The incredible Mark Ryden
opened a new show of paintings last week in Tokyo. Kirsten Anderson -- proprietor of Seattle's Roq La Rue Gallery
, author of Pop Surrealism: The Rise of Underground Art
, and editor-at-large of Hi-Fructose Magazine
-- made the trip over and kindly shares this report and photos:
Last week, a gaggle of cohorts and I descended on Tokyo to see the Mark Ryden "Snow Yak" exhibition at Tokyo's prestigious Tomio Koyama Gallery, Ryden's first show since 2007's "Tree Show" exhibit in LA. We were treated to a room full of delicate drawings and sketches, with the cavernous main room set aside for the paintings.
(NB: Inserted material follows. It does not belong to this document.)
Simulation summary

Within r2SCAN meta-GGA, Sc3Mg4Al (space group Immm) is found to have an average Sc Bader charge of 1.06 e, an average Mg Bader charge of -0.12 e and an average Al Bader charge of -2.72 e.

The new show signaled a slight departure in Ryden's oeuvre, with a marked change in palette, which consisted mainly of different tones of white, grays and blues, with occasional rosy tones thrown in. Closer inspection also revealed a rougher painting technique than his usual creamy and seamlessly blended technique, with some paintings even layered with globular paint applied by spatula. Backgrounds were kept minimal and the frames were a simple clean white as opposed to Ryden's usual hyper-crafted, surreally ornate frames of the past. Staying consistent however was Ryden's trademark imagery that often uses pop iconography for archetypal themes including delicate girls (tellingly named "Sophia" and posed in Madonna-esque poses), bees, disembodied Lincoln heads, and supposed-to-be-really-cute-but-actually-highly-disturbing toy animals, including the ridiculously-expressioned but immaculately-painted title piece from the show, "Snow Yak". Other highlights included "Sophia's Bubbles" featuring the title's goddess figure with strategically-placed bubbles representing the solar system. The show favorite seemed to be "Heaven" featuring a platinum blonde waif and her companion, the benevolent yet mighty Snow Yak.